Curious, I took out my copy of the
Old Testament to see what Mac Poor had to say on the subject. Chapter XXII of
Denver South Park & Pacific is a mile-by-mile station list of the entire road. The entry for Pine Grove on page 419 mentions the depot dimensions and the fact that there was a “
coal chute, 3 shovelers and an engine hostler”, but doesn’t address when the coal chute was built. So, I turned to the facilities list at Como, to see when the 8 bin covered structure there was built, perhaps a contemporary of that at Pine. But to my dismay, Mac Poor lists every conceivable railroad structure at the division point, except the coal chutes!!
Turning to Poor’s descriptions of Pitkin and Dickey, some of my early assumptions were validated:
Pitkin:
“In 1901, the railroad built a coal chute at the cost of $2,717.38.”Dickey:
“The Colorado & Southern built a coal chute here in 1902 at the cost of $4,397.82." (Evidently 12 bins didn’t cost twice as much as 6 bins.)
But I still didn’t have any idea when the Pine coal trestle was built. Then I recalled that another coal chute, never photographed to my knowledge, existed at Schwanders. Mac Poor’s entry for that station was astounding:
“At various times the railroad facilities consisted of a 47,500 gallon wood water tank, an eight-pocket coal chute, a wye and 2,634 feet of side track. . . Old Union Pacific records tell that the coal chute at Schwanders was built in 1884 at the cost of $2,796.36. It was removed in May, 1894.”

- _EXERCISE REQUIREMENTS_:
Do these statements agree with the passage on coal chutes above? Answer yes or no for each, and quote the passage's deciding words.
1. Poor's entry for Pine Grove gives the year its coal chute was built.
2. The coal chute at Dickey was built in 1902.
3. The coal chute at Schwanders was removed in 1894.

- _SOURCE DATA_:
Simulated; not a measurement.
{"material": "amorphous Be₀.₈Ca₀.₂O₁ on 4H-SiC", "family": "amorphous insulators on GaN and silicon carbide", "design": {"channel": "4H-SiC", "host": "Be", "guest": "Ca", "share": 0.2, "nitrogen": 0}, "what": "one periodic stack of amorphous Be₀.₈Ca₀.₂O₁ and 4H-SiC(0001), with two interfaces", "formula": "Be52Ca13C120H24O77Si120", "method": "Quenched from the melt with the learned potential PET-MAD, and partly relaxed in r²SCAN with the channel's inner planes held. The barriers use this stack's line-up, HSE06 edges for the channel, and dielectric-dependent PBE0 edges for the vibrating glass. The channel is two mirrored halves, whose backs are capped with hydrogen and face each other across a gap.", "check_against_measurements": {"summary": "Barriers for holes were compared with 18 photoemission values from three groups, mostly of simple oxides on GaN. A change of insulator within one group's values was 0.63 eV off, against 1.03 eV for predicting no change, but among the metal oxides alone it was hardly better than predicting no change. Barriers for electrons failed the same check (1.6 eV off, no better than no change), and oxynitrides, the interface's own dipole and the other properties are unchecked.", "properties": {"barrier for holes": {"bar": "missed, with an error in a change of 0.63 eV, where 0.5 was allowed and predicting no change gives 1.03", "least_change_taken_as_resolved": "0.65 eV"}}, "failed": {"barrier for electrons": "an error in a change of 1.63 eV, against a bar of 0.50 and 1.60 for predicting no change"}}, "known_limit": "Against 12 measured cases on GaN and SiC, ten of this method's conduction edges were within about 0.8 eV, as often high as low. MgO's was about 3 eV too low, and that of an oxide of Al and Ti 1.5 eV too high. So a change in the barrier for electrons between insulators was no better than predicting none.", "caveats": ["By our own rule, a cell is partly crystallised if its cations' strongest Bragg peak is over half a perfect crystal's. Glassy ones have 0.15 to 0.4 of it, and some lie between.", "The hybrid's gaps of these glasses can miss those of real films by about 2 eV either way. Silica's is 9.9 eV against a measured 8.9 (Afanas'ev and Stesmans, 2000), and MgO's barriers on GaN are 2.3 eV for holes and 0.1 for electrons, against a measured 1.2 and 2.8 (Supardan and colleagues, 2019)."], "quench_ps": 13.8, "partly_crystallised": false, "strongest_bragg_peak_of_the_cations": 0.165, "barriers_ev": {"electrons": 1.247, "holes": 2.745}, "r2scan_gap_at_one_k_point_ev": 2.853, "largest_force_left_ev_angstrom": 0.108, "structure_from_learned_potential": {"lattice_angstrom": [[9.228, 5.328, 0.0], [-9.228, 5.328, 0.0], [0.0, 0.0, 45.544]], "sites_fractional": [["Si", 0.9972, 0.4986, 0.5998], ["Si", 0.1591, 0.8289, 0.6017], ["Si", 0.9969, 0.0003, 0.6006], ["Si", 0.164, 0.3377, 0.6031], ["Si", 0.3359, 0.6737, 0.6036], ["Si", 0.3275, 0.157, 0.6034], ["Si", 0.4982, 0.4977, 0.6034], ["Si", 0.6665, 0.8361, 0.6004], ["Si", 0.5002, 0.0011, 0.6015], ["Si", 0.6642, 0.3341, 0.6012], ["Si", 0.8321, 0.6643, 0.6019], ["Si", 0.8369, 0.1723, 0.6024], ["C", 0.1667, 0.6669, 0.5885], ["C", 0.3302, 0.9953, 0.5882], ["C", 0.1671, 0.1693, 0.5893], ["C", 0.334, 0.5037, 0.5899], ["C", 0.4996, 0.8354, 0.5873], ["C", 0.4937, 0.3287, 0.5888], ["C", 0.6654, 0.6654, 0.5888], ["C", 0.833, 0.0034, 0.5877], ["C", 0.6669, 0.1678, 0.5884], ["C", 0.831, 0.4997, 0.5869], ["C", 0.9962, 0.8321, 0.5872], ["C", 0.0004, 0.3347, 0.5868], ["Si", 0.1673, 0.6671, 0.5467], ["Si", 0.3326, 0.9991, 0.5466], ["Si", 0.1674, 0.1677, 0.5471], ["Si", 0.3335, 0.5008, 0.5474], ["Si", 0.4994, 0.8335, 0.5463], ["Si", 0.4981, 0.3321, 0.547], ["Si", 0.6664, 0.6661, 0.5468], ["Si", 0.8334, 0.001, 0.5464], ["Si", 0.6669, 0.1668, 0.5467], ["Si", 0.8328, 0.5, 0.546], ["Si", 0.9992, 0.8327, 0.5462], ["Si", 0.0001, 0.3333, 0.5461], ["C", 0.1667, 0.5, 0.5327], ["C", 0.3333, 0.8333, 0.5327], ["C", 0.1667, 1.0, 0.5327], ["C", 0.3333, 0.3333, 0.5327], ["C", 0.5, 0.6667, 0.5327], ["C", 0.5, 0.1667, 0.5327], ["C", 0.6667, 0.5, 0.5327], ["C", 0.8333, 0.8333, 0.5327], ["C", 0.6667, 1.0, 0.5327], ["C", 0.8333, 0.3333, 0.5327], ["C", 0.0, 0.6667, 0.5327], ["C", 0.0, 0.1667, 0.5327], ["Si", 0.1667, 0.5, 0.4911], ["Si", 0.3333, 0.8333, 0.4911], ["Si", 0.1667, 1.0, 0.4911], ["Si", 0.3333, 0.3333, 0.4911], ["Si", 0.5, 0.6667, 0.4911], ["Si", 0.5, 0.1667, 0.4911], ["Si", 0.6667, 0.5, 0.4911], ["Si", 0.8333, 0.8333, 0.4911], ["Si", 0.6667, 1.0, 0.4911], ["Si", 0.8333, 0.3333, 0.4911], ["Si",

- _FINAL ANSWER_:
1. No: "doesn’t address when the coal chute was built"
2. Yes: "The Colorado & Southern built a coal chute here in 1902"
3. Yes: "It was removed in May, 1894."